YOUR INSTRUCTIONS:
Using the text on the ACRN hypervisor, explain in one to three sentences why running systems in separate VMs can reduce potential attack surfaces and minimize safety interference.

SELECTED TEXT:
* * *
In :numref:`boot-flow-2`, we show the **Direct boot mode** sequence:

.. graphviz:: images/boot-flow-2.dot
  :name: boot-flow-2
  :align: center
  :caption: ACRN Hypervisor Direct boot mode Boot Flow

The Boot process proceeds as follows:

#. UEFI boots GRUB.
#. GRUB boots the ACRN hypervisor and loads the VM kernels as Multi-boot
   modules.
#. The ACRN hypervisor verifies and boots kernels of the Pre-launched VM and
   Service VM.
#. In the Service VM launch path, the Service VM kernel verifies and loads
   the ACRN Device Model and Virtual bootloader through ``dm-verity``.
#. The virtual bootloader starts the User-side verified boot process.

In this boot mode, the boot options are defined via the ``VM{x}_CONFIG_OS_BOOTARGS``
macro in the source code (replace ``{x}`` with the VM number).

ACRN Hypervisor Architecture
****************************

ACRN hypervisor is a Type 1 hypervisor, running directly on bare-metal
hardware. It implements a hybrid VMM architecture, using a privileged
service VM, running the Service VM that manages the I/O devices and
provides I/O mediation. Multiple User VMs are supported, with each of
them running Linux\* or Android\* OS as the User VM .

Running systems in separate VMs provides isolation between other VMs and
their applications, reducing potential attack surfaces and minimizing
safety interference.  However, running the systems in separate VMs may
introduce additional latency for applications.
* * *
DATA:
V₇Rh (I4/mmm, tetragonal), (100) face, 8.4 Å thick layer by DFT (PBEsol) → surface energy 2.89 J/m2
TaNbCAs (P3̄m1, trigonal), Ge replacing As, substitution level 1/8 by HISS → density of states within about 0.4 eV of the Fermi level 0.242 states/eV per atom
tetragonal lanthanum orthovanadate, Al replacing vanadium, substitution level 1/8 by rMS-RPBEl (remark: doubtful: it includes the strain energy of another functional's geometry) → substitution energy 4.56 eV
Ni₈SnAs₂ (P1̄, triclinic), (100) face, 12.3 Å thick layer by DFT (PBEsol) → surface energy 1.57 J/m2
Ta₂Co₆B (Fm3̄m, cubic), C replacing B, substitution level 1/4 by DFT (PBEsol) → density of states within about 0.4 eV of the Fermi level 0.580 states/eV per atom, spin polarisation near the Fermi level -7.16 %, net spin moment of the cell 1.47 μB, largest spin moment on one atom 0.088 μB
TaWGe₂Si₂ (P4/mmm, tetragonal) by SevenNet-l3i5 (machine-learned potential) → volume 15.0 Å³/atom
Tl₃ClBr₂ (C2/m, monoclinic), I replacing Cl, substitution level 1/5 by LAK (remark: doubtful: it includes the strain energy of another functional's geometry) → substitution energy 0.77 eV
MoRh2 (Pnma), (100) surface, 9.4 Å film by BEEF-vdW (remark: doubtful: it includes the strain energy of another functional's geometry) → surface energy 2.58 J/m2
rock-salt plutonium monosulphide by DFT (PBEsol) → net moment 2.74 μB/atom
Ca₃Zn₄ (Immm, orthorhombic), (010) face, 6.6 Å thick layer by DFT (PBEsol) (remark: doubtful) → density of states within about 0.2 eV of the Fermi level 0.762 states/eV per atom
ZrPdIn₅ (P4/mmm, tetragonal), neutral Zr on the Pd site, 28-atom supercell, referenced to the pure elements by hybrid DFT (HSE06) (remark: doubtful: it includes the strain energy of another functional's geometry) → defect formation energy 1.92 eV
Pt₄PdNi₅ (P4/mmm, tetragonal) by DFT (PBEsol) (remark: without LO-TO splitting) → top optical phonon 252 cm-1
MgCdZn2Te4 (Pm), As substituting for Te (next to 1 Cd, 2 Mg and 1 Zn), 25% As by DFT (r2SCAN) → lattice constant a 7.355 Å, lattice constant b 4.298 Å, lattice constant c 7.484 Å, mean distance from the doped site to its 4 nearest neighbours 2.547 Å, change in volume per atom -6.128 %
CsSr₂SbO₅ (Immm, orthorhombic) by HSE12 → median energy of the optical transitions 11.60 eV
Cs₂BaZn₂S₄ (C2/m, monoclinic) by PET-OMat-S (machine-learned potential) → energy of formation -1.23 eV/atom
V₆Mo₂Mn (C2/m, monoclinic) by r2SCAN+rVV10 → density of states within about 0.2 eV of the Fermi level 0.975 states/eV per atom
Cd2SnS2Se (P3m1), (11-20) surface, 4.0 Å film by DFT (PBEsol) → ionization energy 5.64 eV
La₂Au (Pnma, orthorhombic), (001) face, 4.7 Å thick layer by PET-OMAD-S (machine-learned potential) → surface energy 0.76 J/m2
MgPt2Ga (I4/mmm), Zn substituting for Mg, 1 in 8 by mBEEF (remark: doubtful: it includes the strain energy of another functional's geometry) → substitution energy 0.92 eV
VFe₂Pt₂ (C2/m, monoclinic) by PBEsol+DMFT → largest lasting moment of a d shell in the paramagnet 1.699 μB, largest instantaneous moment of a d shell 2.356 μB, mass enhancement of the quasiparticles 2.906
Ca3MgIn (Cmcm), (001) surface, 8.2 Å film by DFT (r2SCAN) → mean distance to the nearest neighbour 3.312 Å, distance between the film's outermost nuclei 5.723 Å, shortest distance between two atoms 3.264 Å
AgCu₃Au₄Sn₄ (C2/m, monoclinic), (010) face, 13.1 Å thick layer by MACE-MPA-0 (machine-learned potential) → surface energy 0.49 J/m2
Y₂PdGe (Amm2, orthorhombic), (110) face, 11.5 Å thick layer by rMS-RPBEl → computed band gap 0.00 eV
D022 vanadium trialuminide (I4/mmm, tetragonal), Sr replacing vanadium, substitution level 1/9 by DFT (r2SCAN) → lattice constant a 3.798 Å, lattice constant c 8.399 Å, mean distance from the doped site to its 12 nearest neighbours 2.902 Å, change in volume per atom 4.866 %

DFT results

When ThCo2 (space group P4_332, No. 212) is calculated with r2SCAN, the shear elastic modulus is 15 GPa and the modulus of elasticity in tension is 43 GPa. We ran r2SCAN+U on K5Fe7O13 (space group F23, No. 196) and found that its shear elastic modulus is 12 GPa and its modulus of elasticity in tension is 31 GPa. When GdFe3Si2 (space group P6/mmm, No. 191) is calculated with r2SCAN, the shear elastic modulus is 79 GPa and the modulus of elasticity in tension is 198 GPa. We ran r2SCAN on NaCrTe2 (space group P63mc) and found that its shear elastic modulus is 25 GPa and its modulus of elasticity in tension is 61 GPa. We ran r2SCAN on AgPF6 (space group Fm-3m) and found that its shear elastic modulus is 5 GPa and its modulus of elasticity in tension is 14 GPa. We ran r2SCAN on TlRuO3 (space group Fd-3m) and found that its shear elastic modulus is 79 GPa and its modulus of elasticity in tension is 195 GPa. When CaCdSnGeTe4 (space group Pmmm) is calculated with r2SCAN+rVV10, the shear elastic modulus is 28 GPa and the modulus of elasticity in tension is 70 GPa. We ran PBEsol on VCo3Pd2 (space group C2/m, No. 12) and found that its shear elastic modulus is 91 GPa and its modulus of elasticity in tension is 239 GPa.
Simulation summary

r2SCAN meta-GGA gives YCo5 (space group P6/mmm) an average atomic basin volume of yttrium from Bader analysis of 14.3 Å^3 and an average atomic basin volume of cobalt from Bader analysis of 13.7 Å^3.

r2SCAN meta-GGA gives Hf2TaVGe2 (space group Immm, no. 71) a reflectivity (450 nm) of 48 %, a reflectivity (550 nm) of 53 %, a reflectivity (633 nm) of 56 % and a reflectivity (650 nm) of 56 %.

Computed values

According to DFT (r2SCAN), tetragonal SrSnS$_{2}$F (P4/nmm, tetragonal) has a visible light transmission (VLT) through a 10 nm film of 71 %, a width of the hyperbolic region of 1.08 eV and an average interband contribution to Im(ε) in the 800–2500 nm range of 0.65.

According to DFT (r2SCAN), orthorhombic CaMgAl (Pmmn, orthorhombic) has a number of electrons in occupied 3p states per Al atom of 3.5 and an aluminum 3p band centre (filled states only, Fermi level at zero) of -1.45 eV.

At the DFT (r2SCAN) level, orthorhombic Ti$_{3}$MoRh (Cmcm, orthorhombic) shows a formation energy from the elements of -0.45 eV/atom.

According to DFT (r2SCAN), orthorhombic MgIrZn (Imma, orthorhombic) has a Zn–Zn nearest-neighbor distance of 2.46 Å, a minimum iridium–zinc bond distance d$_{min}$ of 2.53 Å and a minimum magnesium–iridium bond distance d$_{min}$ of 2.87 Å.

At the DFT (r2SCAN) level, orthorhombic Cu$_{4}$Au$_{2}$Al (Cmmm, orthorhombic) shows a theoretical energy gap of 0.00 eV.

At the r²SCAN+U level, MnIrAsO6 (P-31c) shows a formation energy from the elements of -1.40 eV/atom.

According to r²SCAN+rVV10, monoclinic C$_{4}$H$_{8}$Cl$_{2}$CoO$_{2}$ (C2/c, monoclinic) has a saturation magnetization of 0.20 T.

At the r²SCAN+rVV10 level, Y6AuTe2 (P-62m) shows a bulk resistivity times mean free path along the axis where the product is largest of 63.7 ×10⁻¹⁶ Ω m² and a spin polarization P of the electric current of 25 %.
* * *
SOLUTION TO THE PROBLEM:
Running systems in separate VMs provides isolation between other VMs and their applications. This isolation reduces potential attack surfaces and minimizes safety interference.